A self-described ‘wandering star’, Mo joined The Loudest Whisper in 1978 (the band is still active today), but soon went freelance and even played alongside Noel Redding, bassist of the Jimi Hendrix Experience, in venues like the Wolfe Tone Lounge, Clonakilty, and The Hooded Cloak, Macroom.

“The ’70s in Ireland was probably like the ’60s in America,” says Mo. 

“People didn’t have designer clothes. People dressed the same, rich or poor; it was a very levelling kind of thing.”

Mo’s biggest break yet came in 1981, when New York band Mason’s Apron asked him to come to America with them. He stayed there for 15 years.

“I went for six months and came back with six people: myself, my wife, and four kids. I was playing full-time, sometimes every night of the week.”

Mo O'Connor in New York in 2025
Mo O'Connor in New York in 2025

In New York, Mo plied his trade everywhere from bar mitzvahs to mafia christenings, from dive bars to gentlemen’s clubs. Living abroad even taught him things about home.

“If you’re living in Conna or wherever, you’d know no-one from Donegal or Galway. But when you’re in New York in the ’80s, you get to know people from everywhere. I met people from Tyrone, Antrim, both sides of the peace wall. We found our humour was the same. You got to know Ireland more than if you were living at home.”

Mo met his wife Denise “in that age-old dating emporium: a bar.” They moved to Boston in 1985, where their four children were born.

When the couple upped sticks from America and moved the family to Mo’s home place in Cork in 1996, he picked up right where he left off.

“I was doing solo gigs, fitting in with different people, going to London with different bands. I was involved in Natural Gas, the band that had the song The Langer. I played bass and banjo on that. We were No.1 for four weeks in 2004.”

While Mo acknowledges the darker side of the Ireland of his youth (a poem of his was included in Stay With Me, a 2019 exhibition honouring those who suffered in Ireland’s Magdalene Laundries, mother and baby homes, and industrial schools), he is also quick to point out how tolerant ordinary people often were.

“There was a drag act in Ireland back in the ’70s called Mr Pussy. He was selling out the Twilight Zone in Fermoy and all these cabaret joints. I’d be down the road with my neighbours, farming. You could be out at hay, and the conversation would be, ‘Are you going to the Twilight on Friday night for Mr Pussy?’ ‘Oh, I am, yeah, he’s mighty craic.’ The place would be jointed.”

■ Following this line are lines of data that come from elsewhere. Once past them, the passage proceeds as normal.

First-principles data

Within PBEsol, an Ir-for-Ru substitution (Ir_Ru) in marcasite-type RuAs₂ (substituted fraction x = 1/8) is found to have a lattice parameter along the a axis of 5.436 Å, a lattice parameter b of 6.166 Å, a unit-cell parameter c of 2.980 Å, a mean dopant–neighbour distance over the 6 closest atoms of 2.484 Å and a volume change per atom of 0.421 %.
Computed values

When Bi2Sb2Se3Te3 (space group R-3m) (R-3m order with 20% unlike pairs) is calculated with r2SCAN+D3(BJ), the energy measured from that of the R-3m ordering with an unlike-pair fraction of 0% is 6.595 meV atom⁻¹.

Calculated properties

SnSiO4 in P63 | HSE06 | Γ-point frequency of the computational cell's topmost phonon branch: 1160 1/cm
| Crystal | Symmetry | Method | Remark | Result |
|---|---|---|---|---|
| Ge3S5Se | R3, #146 | r²SCAN+rVV10 | - | crystal density 4.137 g/cm³; average nearest-neighbour interatomic distance 2.414 Å; cell length a 5.961 Å; cell parameter along the c axis 17.89 Å; average distance from the Ge site to its 6 nearest neighbors 2.431 Å |
| Cs4Au2HCl | P2/m, #10 | MS2 | - | theoretical VBM–CBM gap 2.42 eV |
| cubic MgZrF6 | - | DFT-PBEsol | without LO-TO splitting | highest optical phonon frequency at Γ 652 1/cm |
| TiSe2 | P63mc, #186 | r²SCAN+D3(BJ) | - | average DOS within approximately ±0.2 eV of the Fermi level 0.269 states/eV per atom |
| PbHfO3 | Ima2, #46 | DFT-PBEsol | - | ΔEf -2.60 eV per atom |
| CaRhO6Br | P312 | DFT-r2SCAN | - | directional harmonic mean hole mass ⟨1/mh*⟩⁻¹ 1.766 m₀ |
| Ce3GaN | Pm-3m, #221 | DFT-PBEsol | - | net magnetization 0.36 μ_B/atom |
| Ba2ZrSnO6 | I4/m, #87 | DFT-PBEsol | doubtful | lattice thermal conductivity in the c direction at 300 K 5.342 W/(m K) |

Computed values

[EAM (force field)] B2 CoAl (remark: doubtful: the cell and its end members may not have kept one structure): enthalpy of mixing ΔH_mix with respect to pure Fm-3m aluminum and Fm-3m cobalt = 68.42 meV/atom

Computed values

NaTl3Np2Te6 (C2/m) | r2SCAN+rVV10 | average Bader volume per Na atom 10.2 Å³ | average Bader volume per Tl atom 32.1 Å³ | average Bader volume per Np atom 22.6 Å³ | average Bader volume per Te atom 44.0 Å³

Computed values

Task: estimate the PET-OMat-S (machine-learned potential) result for CoNiAl2 in P4/mmm.
Answer: ΔEf -0.62 eV/atom

Q: What does MACE-MPA-0 (machine-learned potential) give for Ta3Mo5 in Pmmm?
A: The ΔEf is -0.11 eV/atom.

Q: What does AM05 give for Cu2GaScO4 in P-3m1?
A: The ΔEf is -1.87 eV/atom.

Task: estimate the PET-OMat-S (machine-learned potential) result for SrIn2Al2 in Imm2.
Answer: ΔEf -0.23 eV/atom

Q: What does LAK give for Fe2NF in R-3m (remark: doubtful: it includes the strain energy of another functional's geometry)?
A: The ΔEf is -0.46 eV/atom.

Task: estimate the DFT (PBEsol) result for LiFeS2O8 in C2/m.
Answer: ΔEf -1.56 eV/atom

Task: estimate the PET-OMAD-S (machine-learned potential) result for LaSc3N4 in Cmmm (P-1 order).
Answer: ΔEf -1.66 eV/atom

Q: What does LAK give for 2H-SiC in P63mc (remark: doubtful: it includes the strain energy of another functional's geometry)?
A: The ΔEf is -0.30 eV/atom.
In the lab, SiC (phase not stated) shows a formation enthalpy of -66.2 kJ/mol (298 K).

Q: What does SevenNet-0 (machine-learned potential) give for KScHf2O6 in Amm2?
A: The ΔEf is -3.16 eV/atom.

Task: estimate the PBE+U result for BaCo3Ir4O12 in Im-3.
Answer: ΔEf -1.36 eV/atom

Q: What does LAK give for TaNb2TiN4 in R3m (remark: doubtful: it includes the strain energy of another functional's geometry)?
A: The ΔEf is -1.20 eV/atom.

Task: estimate the rSCAN result for CdGe2Te3 in P-3m1 (remark: doubtful: it includes the strain energy of another functional's geometry).
Answer: ΔEf -0.12 eV/atom

Task: estimate the DFT (PBEsol) result for CsTiBr3 in P63/mmc.
Answer: ΔEf -1.57 eV/atom

Q: What does BLYP give for W3Mo3Co7 in R3m (remark: doubtful: it includes the strain energy of another functional's geometry)?
A: The ΔEf is 0.09 eV/atom.

Q: What does MACE-MPA-0 (machine-learned potential) give for B4Al2N5P in P3m1?
A: The ΔEf is -0.68 eV/atom.

Task: estimate the PET-OMAD-S (machine-learned potential) result for HfTi3Si4 in Pmmn.
Answer: ΔEf -0.60 eV/atom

Simulation summary

PtPd$_2$ (001) surface (space group I4/mmm), 17.8 Å thick by r²SCAN → surface energy γ 1.75 J/m^2
wurtzite aluminum monophosphide (10$\bar{1}$0) surface (space group P6$_3$mc), 13.4 Å thick by HSE06@PBE → calculated lowest direct band-gap energy E$_{dir}$ 2.699 eV [measured: bulk AlP (F-43m): smallest direct gap 3.62 eV (experimental value from Madelung's handbook)]
silver sulfobromide (space group R3), tellurium substituting for sulfur, 1 of 7 replaced by r²SCAN → substitution energy 0.13 eV
cadmium monoxide (space group Fm$\bar{3}$m) by r2SCAN+D4 (remark: doubtful) → average DOS within approximately ±0.4 eV of the Fermi level 0.024 states/eV per atom
3C-carborundum (space group F$\bar{4}$3m), gallium substituting for silicon, 1 of 16 replaced by WC (remark: doubtful: it includes the strain energy of another functional's geometry) → substitution energy 2.68 eV
boron nitride (space group P$\bar{6}$m2), 2D slab, thickness of 2 layers by HSE06 (remark: doubtful) → electron affinity (EA) 0.91 eV [measured: BN (cubic, F-43m): electron affinity -0.3 eV]
ZnN$_2$H$_4$Se (space group P2$_1$), neutral nitrogen-on-selenium antisite defect, 32-atom supercell, elemental reference states by PBE+D3 (remark: doubtful: it includes the strain energy of another functional's geometry) → ΔE$_f$ 3.51 eV
Ga3AlP3As (space group Cm), (010) surface, 3.9 Å film by PBE → average nearest-neighbor distance 2.325 Å, z$_{max}$ − z$_{min}$ of the slab's atomic positions 2.753 Å, smallest interatomic separation 2.303 Å
NBT (space group R3) by PBEsol → ε$_s$ 71.7 [measured: Bi0.5Na0.5TiO3 (alloy, perovskite, rhombohedral, R3c): static permittivity 705 (ceramic, 298 K, at 100 kHz, 95% dense, LCR meter)]
europium digermanide (space group P6/mmm) by PBE → mean atomic volume 23.6 A^3/atom
Li$_3$PS$_2$Se$_2$ (space group P$\bar{4}$2$_1$m) by LDA → calculated electronic band gap 2.01 eV
MgZn2O3 (space group P21) by PBE → lattice parameter a 3.296 Å, b-axis length 5.266 Å, cell length c 8.677 Å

Computed values

Compound, Case, Method, ²⁷Al quadrupolar coupling constant [MHz], η, Voronoi spin population of the atom [electrons], s-orbital spin population in the atom's PAW sphere [electrons], l = 1 component of the spin population in the atom's PAW sphere [electrons], Atomic d spin population ρd (PAW sphere) [electrons]
sapphire (alumina), "Al-site Si next to an Al monovacancy (Si_Al–V_Al), charge -1, spin 1/2, about C1 symmetry, nucleus: Al with 6 O at 1.83 to 1.97 Å, 1.87 Å from the atom with the most spin", HSE06 hybrid DFT, -1.68, 0.28, -0.007, -0.003, -0.005, -0.001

Crystal & Space group & Theory & Cell volume per atom [A^3/atom] \\
\hline
Sn3Si2GeO12 & No. 3 & SevenNet-0 (machine-learned potential) & 17 \\
AlInGa6P4As4 & No. 1 & GFN1-xTB (tight binding) & 23 \\
CdZnCl4 & C2/m & MACE-MPA-0+D3(BJ) (machine-learned potential) & 23 \\
Mg5Zn3 & Amm2 & PBE & 19 \\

Simulation summary

CaNiSi2O6 (C2/c), +2% uniaxial strain along [001], other dimensions held | rigid-ion Morse (force field) | elastic strain energy 3.199 meV/atom | uniaxial tensile stress (negative in compression) 4.520 GPa
ordered Zr0.25Ti0.75O2 (No. 3), -1.6% uniaxial strain along [001] | PBEsol | elastic strain energy 2.038 meV/atom | uniaxial tensile stress (negative in compression) -3.810 GPa
AlLuSc2O6 (No. 187), at 1.5 GPa | r2SCAN | electron band mass 0.59 m0
ZnSb2 (No. 205) | rSCAN | average DOS within approximately ±0.4 eV of the Fermi level 0.489 states/eV per atom
AgNaIBr (No. 160) | PET-MAD-S 1.6 (machine-learned potential) | VRH shear modulus G 9.38 GPa | E_Hill 25.21 GPa | second-order elastic constant C11 40.41 GPa | second-order elastic constant C12 21.99 GPa | second-order elastic constant C13 20.12 GPa | second-order elastic constant C33 38.20 GPa
copper indium diselenide (No. 160), -2.25% biaxial strain in the (10-10) plane | r2SCAN+D3(BJ) | average DOS within approximately ±0.2 eV of the Fermi level 0.096 states/eV per atom
Al4TiLa (No. 191), +1.5% uniaxial strain along [11-20] | r2SCAN+SOC | average DOS within approximately ±0.2 eV of the Fermi level 0.584 states/eV per atom | elastic strain energy 2.078 meV/atom | uniaxial tensile stress (negative in compression) 2.174 GPa
cesium selenide (No. 194), at 0.5 GPa | PBE | volume 42 Å³/atom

Within MACE-MPA-0 (machine-learned potential), rhombohedral Ba$_4$HfSn$_3$O$_{12}$ [No. 166] is found to have a volume of 15.7 Å³/atom.
CaSbF6 [R-3] was studied in r2SCAN, where its volume equals 19.6 Å³/atom.
Within PBEsol, tetragonal Pt$_3$PdNi$_4$ [No. 99] is found to have a volume of 12.8 Å³/atom.
Within PET-MAD-S 1.6 (machine-learned potential), monoclinic Hg$_4$Zn$_2$Se$_3$Te$_3$ [No. 8] is found to have a volume of 30.2 Å³/atom.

crystal & symmetry & system & theory & remark & result \\
\hline
Ge$_{2}$Ta & P3$_{2}$12 & - & HSE03 & - & density of states within about 0.4 eV of the Fermi level 0.280 states/eV per atom \\
Ti2Fe2Co7Au & Cm & close pair & GGA-PBEsol & doubtful & density of states within about 0.4 eV of the Fermi level 1.144 states/eV per atom; spin polarisation near the Fermi level -54.79 %; net spin moment of the cell 26.05 μB; largest spin moment on one atom 2.826 μB; interaction energy of the pair (negative for attraction) -0.053 eV \\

He sees that same open-mindedness in rural Ireland today. He mentions Erica Coates, a north Cork farmer and trans woman who made headlines in 2020 when she spoke publicly about her transition.

“When she arrives at the mart in a dress to sell a few sheep, she gets a standing ovation from the lads in the wellingtons and the flat caps. That’s the Ireland I love.”

Now 71, Mo graduated with a music degree from UCC in 2016, plays with the local choir, and also hopes to release a poetry collection next year.

He is the chairman of his local road bowling club and runs a voluntary Delta Blues event in his local area. “If music has been good to you in your life, you should be able to give back,” he adds.

Above all, Mo believes in staying true to oneself as an artist.

“The question you must ask yourself is, ‘If I’m the last person left in the world, do I still want to do this?’ I’m still into music. Nothing else gives me that.”